### EXERCISE DIRECTIONS
The expected response is a copy of every line in the entries below that includes the word "pure".

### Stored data
* * * * * * * * *

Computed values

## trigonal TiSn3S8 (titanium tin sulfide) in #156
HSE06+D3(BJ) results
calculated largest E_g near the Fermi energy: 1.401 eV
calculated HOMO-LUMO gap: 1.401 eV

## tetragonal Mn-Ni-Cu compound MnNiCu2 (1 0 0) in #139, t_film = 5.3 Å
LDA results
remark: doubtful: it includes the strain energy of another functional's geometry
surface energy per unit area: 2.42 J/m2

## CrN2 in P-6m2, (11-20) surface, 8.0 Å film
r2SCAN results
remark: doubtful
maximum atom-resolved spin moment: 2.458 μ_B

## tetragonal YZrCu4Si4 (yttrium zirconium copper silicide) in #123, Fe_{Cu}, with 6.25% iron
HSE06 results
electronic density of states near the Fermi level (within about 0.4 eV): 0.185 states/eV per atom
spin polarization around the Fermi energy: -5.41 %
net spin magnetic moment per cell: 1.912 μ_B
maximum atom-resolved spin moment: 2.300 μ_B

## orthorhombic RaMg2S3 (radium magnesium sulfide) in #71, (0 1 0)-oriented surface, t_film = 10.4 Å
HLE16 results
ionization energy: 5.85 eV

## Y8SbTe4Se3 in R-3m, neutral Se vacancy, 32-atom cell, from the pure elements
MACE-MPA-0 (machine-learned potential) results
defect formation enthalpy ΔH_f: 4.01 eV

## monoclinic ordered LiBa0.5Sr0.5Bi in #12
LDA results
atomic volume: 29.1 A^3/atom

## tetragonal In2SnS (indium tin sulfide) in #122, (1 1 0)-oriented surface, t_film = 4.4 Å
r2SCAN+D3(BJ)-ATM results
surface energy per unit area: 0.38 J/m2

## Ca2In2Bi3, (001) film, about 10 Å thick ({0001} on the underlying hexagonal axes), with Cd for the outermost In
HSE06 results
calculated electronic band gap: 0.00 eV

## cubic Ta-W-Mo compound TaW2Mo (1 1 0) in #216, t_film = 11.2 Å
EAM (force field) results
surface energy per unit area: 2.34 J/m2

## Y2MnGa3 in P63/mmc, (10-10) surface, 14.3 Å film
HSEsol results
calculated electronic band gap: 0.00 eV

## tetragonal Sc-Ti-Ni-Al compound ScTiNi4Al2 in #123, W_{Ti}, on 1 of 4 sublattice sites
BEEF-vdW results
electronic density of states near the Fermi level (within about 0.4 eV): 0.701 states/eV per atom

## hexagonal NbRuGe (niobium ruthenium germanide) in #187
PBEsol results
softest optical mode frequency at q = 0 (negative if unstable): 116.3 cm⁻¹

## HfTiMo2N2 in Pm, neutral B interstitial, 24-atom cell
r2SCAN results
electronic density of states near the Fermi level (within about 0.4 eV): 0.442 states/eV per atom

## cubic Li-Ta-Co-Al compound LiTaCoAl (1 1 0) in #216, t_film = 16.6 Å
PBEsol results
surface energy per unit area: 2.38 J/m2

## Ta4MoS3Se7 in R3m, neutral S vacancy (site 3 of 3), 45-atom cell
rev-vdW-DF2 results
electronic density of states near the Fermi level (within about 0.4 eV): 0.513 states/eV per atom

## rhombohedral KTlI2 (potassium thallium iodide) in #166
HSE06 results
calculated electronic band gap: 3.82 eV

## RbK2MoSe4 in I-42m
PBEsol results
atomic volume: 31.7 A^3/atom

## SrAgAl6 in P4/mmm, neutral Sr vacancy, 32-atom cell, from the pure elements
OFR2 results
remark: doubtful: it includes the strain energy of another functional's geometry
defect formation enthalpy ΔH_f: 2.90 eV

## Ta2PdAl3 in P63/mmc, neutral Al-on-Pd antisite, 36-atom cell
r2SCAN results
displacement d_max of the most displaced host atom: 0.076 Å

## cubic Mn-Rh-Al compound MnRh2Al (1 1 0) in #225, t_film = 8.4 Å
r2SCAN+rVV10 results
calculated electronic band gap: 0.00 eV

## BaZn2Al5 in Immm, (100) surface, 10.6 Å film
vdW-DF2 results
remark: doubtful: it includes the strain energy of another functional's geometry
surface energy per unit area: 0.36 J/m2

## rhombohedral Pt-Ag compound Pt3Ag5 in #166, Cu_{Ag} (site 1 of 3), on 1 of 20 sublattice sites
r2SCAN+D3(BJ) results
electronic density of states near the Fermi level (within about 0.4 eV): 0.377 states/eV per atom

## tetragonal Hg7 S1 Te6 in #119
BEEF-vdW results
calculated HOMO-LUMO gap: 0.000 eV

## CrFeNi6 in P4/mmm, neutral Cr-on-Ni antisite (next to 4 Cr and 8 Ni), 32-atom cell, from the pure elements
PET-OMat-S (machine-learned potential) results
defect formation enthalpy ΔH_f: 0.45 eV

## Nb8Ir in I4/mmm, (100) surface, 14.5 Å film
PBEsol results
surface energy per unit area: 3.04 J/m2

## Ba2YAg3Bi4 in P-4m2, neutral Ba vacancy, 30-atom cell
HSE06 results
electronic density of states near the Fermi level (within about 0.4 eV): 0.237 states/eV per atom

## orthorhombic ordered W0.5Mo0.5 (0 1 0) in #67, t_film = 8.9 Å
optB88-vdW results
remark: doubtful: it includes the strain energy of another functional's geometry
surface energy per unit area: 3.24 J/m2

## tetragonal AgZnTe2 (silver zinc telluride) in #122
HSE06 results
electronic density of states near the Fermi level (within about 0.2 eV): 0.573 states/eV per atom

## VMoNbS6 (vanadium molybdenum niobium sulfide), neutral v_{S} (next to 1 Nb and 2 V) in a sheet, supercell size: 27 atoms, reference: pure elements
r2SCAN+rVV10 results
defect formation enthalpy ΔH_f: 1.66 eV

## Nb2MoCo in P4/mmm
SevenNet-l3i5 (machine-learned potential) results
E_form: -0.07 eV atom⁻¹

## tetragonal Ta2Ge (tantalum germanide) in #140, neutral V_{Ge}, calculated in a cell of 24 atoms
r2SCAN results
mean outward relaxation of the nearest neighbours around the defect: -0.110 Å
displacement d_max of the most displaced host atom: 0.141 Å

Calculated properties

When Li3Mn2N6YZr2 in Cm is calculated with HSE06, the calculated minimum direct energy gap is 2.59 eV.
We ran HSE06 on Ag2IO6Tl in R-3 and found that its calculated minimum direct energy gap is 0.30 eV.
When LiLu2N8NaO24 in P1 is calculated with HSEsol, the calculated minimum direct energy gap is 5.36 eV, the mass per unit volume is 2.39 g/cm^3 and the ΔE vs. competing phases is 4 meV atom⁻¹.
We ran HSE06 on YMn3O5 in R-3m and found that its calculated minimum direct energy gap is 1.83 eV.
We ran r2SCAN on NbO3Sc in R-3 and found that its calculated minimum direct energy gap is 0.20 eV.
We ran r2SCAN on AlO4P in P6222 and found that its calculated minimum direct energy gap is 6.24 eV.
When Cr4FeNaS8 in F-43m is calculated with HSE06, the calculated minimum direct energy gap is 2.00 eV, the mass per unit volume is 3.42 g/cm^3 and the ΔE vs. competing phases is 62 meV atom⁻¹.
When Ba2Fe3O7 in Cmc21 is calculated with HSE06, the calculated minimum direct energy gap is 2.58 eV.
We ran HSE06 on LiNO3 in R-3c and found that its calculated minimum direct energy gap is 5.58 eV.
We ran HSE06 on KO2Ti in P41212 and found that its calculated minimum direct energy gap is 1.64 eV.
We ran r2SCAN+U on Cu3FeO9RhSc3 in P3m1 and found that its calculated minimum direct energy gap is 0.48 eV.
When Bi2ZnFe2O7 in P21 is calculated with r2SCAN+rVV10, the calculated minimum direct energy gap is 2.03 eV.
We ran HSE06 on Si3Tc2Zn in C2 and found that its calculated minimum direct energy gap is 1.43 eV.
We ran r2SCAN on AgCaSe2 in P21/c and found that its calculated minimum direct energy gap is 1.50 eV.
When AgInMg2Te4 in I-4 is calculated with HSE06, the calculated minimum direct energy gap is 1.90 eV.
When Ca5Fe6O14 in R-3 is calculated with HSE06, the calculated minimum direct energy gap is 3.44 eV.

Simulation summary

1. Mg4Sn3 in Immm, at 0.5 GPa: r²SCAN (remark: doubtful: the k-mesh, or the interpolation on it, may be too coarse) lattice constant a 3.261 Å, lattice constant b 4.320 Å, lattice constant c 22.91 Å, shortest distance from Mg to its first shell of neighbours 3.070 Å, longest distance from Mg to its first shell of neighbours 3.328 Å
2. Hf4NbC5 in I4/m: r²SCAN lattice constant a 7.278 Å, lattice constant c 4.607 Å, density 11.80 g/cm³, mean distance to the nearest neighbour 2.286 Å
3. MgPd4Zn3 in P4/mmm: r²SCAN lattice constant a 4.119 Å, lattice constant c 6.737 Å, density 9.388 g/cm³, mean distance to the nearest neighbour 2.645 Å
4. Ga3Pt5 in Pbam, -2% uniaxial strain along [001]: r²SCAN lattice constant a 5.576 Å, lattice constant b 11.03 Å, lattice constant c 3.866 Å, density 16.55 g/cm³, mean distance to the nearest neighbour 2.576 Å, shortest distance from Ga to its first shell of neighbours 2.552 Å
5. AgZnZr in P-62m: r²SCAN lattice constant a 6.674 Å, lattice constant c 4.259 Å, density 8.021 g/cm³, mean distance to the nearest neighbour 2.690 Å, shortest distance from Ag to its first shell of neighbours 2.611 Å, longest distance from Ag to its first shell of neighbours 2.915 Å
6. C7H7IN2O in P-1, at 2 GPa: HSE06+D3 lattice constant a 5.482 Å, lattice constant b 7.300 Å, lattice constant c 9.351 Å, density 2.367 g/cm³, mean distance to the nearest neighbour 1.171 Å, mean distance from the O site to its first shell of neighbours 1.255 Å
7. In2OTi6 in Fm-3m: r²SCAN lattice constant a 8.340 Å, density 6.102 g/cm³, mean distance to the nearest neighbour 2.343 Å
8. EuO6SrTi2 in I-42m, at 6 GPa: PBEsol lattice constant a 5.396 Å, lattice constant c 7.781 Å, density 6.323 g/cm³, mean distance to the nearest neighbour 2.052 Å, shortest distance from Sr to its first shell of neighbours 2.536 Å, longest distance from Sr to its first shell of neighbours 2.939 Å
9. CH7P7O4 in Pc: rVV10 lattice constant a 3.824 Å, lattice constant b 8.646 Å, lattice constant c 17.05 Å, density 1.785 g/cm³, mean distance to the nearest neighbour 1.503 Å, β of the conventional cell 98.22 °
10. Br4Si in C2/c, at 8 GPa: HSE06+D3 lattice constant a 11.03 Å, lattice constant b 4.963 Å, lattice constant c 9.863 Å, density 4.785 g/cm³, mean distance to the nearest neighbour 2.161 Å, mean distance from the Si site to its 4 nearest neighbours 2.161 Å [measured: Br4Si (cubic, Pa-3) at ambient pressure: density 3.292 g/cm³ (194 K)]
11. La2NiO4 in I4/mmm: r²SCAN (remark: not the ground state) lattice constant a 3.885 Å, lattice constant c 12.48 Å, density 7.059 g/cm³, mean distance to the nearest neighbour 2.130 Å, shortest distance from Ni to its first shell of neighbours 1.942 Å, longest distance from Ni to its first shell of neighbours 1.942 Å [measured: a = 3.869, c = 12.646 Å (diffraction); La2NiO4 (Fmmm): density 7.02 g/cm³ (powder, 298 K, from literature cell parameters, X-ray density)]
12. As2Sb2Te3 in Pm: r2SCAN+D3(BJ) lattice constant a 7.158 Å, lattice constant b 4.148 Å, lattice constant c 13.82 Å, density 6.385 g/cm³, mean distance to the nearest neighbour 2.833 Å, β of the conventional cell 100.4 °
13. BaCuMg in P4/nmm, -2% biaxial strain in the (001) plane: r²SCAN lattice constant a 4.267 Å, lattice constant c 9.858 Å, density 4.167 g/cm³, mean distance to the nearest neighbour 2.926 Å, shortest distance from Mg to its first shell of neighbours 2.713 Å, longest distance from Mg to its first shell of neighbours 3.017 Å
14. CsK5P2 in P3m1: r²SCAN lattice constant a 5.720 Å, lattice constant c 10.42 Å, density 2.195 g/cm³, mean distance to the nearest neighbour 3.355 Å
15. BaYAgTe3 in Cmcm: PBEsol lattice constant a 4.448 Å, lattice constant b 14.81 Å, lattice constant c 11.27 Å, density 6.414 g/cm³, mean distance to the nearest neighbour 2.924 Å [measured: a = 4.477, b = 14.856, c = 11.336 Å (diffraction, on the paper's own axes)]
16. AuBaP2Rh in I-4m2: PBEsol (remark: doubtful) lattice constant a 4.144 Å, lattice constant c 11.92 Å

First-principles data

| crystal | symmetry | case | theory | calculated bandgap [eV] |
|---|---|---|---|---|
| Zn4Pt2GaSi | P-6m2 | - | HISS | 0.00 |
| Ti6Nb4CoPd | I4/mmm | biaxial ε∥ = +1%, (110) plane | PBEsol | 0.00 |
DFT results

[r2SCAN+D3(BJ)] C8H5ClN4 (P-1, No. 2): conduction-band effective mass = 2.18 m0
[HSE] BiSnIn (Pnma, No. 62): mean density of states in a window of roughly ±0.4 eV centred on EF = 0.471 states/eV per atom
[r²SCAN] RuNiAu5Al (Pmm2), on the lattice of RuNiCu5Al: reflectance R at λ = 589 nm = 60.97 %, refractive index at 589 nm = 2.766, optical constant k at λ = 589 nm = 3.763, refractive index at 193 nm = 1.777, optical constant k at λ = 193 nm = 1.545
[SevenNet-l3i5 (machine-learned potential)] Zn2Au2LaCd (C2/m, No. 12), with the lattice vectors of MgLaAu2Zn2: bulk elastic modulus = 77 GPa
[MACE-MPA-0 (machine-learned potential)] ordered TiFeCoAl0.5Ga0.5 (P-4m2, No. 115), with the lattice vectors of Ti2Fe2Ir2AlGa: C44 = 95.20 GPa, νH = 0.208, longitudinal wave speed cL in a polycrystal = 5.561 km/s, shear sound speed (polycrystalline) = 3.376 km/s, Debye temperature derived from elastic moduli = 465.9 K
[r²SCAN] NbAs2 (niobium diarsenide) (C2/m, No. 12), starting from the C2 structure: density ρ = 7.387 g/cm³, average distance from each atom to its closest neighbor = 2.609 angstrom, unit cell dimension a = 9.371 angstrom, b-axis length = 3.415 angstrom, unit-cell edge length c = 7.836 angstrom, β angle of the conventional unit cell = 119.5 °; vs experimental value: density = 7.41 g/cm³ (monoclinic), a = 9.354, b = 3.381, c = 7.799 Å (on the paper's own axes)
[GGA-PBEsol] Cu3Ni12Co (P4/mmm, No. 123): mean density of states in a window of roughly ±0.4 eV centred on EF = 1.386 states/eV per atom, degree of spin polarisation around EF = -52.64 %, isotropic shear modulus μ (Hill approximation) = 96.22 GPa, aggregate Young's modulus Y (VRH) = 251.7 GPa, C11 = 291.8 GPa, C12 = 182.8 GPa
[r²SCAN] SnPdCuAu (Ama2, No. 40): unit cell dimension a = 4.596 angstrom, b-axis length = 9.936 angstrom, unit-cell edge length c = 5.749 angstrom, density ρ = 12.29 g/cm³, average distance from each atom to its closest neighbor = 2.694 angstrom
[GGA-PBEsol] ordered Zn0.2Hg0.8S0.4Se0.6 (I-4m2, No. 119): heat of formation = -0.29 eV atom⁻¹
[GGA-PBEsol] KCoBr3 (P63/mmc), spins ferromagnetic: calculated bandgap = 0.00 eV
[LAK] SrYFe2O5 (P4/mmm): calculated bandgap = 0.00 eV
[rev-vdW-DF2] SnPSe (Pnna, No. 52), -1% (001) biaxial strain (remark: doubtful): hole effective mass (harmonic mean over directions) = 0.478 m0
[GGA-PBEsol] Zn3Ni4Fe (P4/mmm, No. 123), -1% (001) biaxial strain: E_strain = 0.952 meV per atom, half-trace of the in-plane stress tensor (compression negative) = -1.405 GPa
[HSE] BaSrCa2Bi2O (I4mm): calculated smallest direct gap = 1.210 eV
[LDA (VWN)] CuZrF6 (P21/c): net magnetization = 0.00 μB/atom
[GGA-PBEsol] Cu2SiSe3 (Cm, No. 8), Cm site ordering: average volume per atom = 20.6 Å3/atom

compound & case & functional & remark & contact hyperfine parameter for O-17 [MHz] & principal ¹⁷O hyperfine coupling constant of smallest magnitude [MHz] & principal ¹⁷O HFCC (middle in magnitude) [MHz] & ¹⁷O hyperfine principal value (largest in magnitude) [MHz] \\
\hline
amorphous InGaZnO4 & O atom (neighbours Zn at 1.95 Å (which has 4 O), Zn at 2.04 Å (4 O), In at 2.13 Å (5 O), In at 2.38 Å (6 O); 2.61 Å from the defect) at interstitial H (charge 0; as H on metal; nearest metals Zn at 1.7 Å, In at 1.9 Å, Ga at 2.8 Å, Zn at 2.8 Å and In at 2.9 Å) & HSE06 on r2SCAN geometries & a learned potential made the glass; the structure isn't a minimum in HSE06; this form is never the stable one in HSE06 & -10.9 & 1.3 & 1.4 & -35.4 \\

* * * * * * * * *

### RESULT
## Y8SbTe4Se3 in R-3m, neutral Se vacancy, 32-atom cell, from the pure elements
## SrAgAl6 in P4/mmm, neutral Sr vacancy, 32-atom cell, from the pure elements
## CrFeNi6 in P4/mmm, neutral Cr-on-Ni antisite (next to 4 Cr and 8 Ni), 32-atom cell, from the pure elements
## VMoNbS6 (vanadium molybdenum niobium sulfide), neutral v_{S} (next to 1 Nb and 2 V) in a sheet, supercell size: 27 atoms, reference: pure elements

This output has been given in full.